Correlated subqueries
So far the subquery ran a single time, independently. A correlated subquery is different: it references a column from the outer query, so it is evaluated once for each row of the outside. It is like a loop: for each category, it runs the inner one using that category.
-- Categories whose most expensive product is over 100
SELECT name
FROM categories c
WHERE 100 < (
SELECT MAX(p.price)
FROM products p
WHERE p.category_id = c.id -- <- reference to the outer row "c"
)
ORDER BY name;
The key is the alias: c is defined outside and used inside.

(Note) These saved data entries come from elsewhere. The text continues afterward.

* monoclinic TiNbGe2Si2 [C2], (100) surface plane, 6.4 Å thick: r2SCAN meta-GGA (remark: doubtful: it includes the strain energy of another functional's geometry) γ_surf 1.80 J/m²
* orthorhombic HfTiGe2Si2 [F222], (110) surface plane, 6.5 Å thick: GGA-PBE γ_surf 1.50 J/m²
* In5P3Sb2 [Imm2], (100) surface, 8.6 Å film: PBEsol+D3(BJ) (remark: doubtful: it includes the strain energy of another functional's geometry) γ_surf 0.79 J/m²
* orthorhombic InAl2PAs2 [Imm2], (100) surface plane, 8.2 Å thick: GGA-PBE γ_surf 0.64 J/m²
* In4NPAs2 [R3m], (11-20) surface, 8.1 Å film: GGA-PBEsol γ_surf 0.41 J/m²
* orthorhombic PbCd4Se5 [Imm2], (100) surface plane, 6.6 Å thick: optB88-vdW (remark: doubtful: it includes the strain energy of another functional's geometry) γ_surf 0.38 J/m²
* rhombohedral CoNiSi4 [R-3m], (11-20) surface plane, 3.7 Å thick: DFT-LDA γ_surf 1.85 J/m²
* monoclinic In2Al5 [C2/m], (100) surface plane, 4.5 Å thick: GGA-PBE (remark: doubtful: it includes the strain energy of another functional's geometry) γ_surf 0.82 J/m²
* TiN, (110) surface plane, 7.4 Å thick: PET-MAD-S 1.6 (machine-learned potential) γ_surf 3.08 J/m²
* rhombohedral Pb4SnSe4Te [R3m], (11-20) surface plane, 6.5 Å thick: GGA-PBE (remark: doubtful: it includes the strain energy of another functional's geometry) γ_surf 0.40 J/m²
* hexagonal WSi2, (0001) surface plane, 11.1 Å thick: r2SCAN meta-GGA (remark: doubtful: it includes the strain energy of another functional's geometry) γ_surf 2.02 J/m²
* WMo3N2 [Imm2], (100) surface, 8.4 Å film: PET-MAD-S 1.6 (machine-learned potential) γ_surf 2.15 J/m²
* monoclinic AlTaO4 [C2/m], (001) surface plane, 12.3 Å thick: SevenNet-0 (machine-learned potential) γ_surf 0.68 J/m²
* hexagonal ScAgGe [P-62m], (10-10) surface plane, 15.7 Å thick: r2SCAN meta-GGA (remark: doubtful: it includes the strain energy of another functional's geometry) γ_surf 1.51 J/m²
* Mg3Zn2O5 [C2/m], (100) surface, 4.3 Å film: GGA-PBE (remark: doubtful: it includes the strain energy of another functional's geometry) γ_surf 2.90 J/m²
* h-MgO [P63/mmc], (0001) surface plane, 12.7 Å thick: revPBE+D3 (remark: doubtful: it includes the strain energy of another functional's geometry) γ_surf 1.11 J/m²; vs measured: MgO (phase not stated): surface energy = 1.2 J/m² (single crystal, 77 K, approximate mean effective surface energy to initiate cleavage, pre-cracked and tested at -196 C, double-cantilever beam cleavage)
* trigonal CaZn2AsSb [P3m1], (11-20) surface plane, 8.5 Å thick: r2SCAN meta-GGA (remark: doubtful: it includes the strain energy of another functional's geometry) γ_surf 0.57 J/m²
* hexagonal close-packed Tc, (10-10) surface plane, 7.1 Å thick: r²SCAN+rVV10 (remark: doubtful: it includes the strain energy of another functional's geometry) γ_surf 3.08 J/m²
* zinc-blende CdTe [F-43m], (110) surface, 9.3 Å film: SevenNet-l3i5+D3(BJ) (machine-learned potential) γ_surf 0.34 J/m²
* trigonal Hg3S2Te [P3m1], (11-20) surface plane, 6.6 Å thick: PET-MAD-S 1.6 (machine-learned potential) γ_surf 0.20 J/m²
* Na3As-type Rb3As [P63/mmc], (0001) surface, 16.3 Å film: r2SCAN meta-GGA γ_surf 0.20 J/m²
* brannerite-type ThTi2O6, (010) surface plane, 3.8 Å thick: MACE-MPA-0 (machine-learned potential) γ_surf 0.62 J/m²
* HfCoNiSi2 [I-4m2], (100) surface, 3.7 Å film: GGA-PBEsol γ_surf 2.38 J/m²
* cubic CrSi [P213], (001) surface plane, 4.5 Å thick: r2SCAN meta-GGA (remark: doubtful: it includes the strain energy of another functional's geometry) γ_surf 1.86 J/m²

That is what
"correlates" both queries.
EXISTS
EXISTS takes a subquery and returns true if that subquery
produces at least one row (it doesn't matter which row: only whether it exists or not). It is used almost
always correlated, to ask "is there any related row?":
-- Categories that HAVE at least one product
SELECT name
FROM categories c
WHERE EXISTS (
SELECT 1 FROM products p WHERE p.category_id = c.id
)
ORDER BY name;
By convention you write SELECT 1 inside EXISTS: since only
existence matters, the specific columns are irrelevant.

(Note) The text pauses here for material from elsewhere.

CdCuGaS3 (space group #8) by the study of doping limits (r²SCAN, against HSE06's band edges) → n-type doping limit below the conduction band minimum 0.14 eV, p-type doping limit relative to the valence band maximum -0.07 eV, lower of the n-type and p-type doping limits -0.07 eV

Its negation, NOT EXISTS, finds the opposite: categories without products.
SELECT name
FROM categories c
WHERE NOT EXISTS (
SELECT 1 FROM products p WHERE p.category_id = c.id
)
ORDER BY name;
EXISTS vs IN: they often give the same result, but
EXISTSis usually clearer and more robust when there is correlation or possibleNULL, and it can stop as soon as it finds the first match.
Examples
EXISTS: categories with available stock
SELECT name
FROM categories c
WHERE EXISTS (
SELECT 1 FROM products p
WHERE p.category_id = c.id AND p.stock > 0
)
ORDER BY name;
NOT EXISTS: categories with no product in stock
SELECT name
FROM categories c
WHERE NOT EXISTS (
SELECT 1 FROM products p
WHERE p.category_id = c.id AND p.stock > 0
)
ORDER BY name;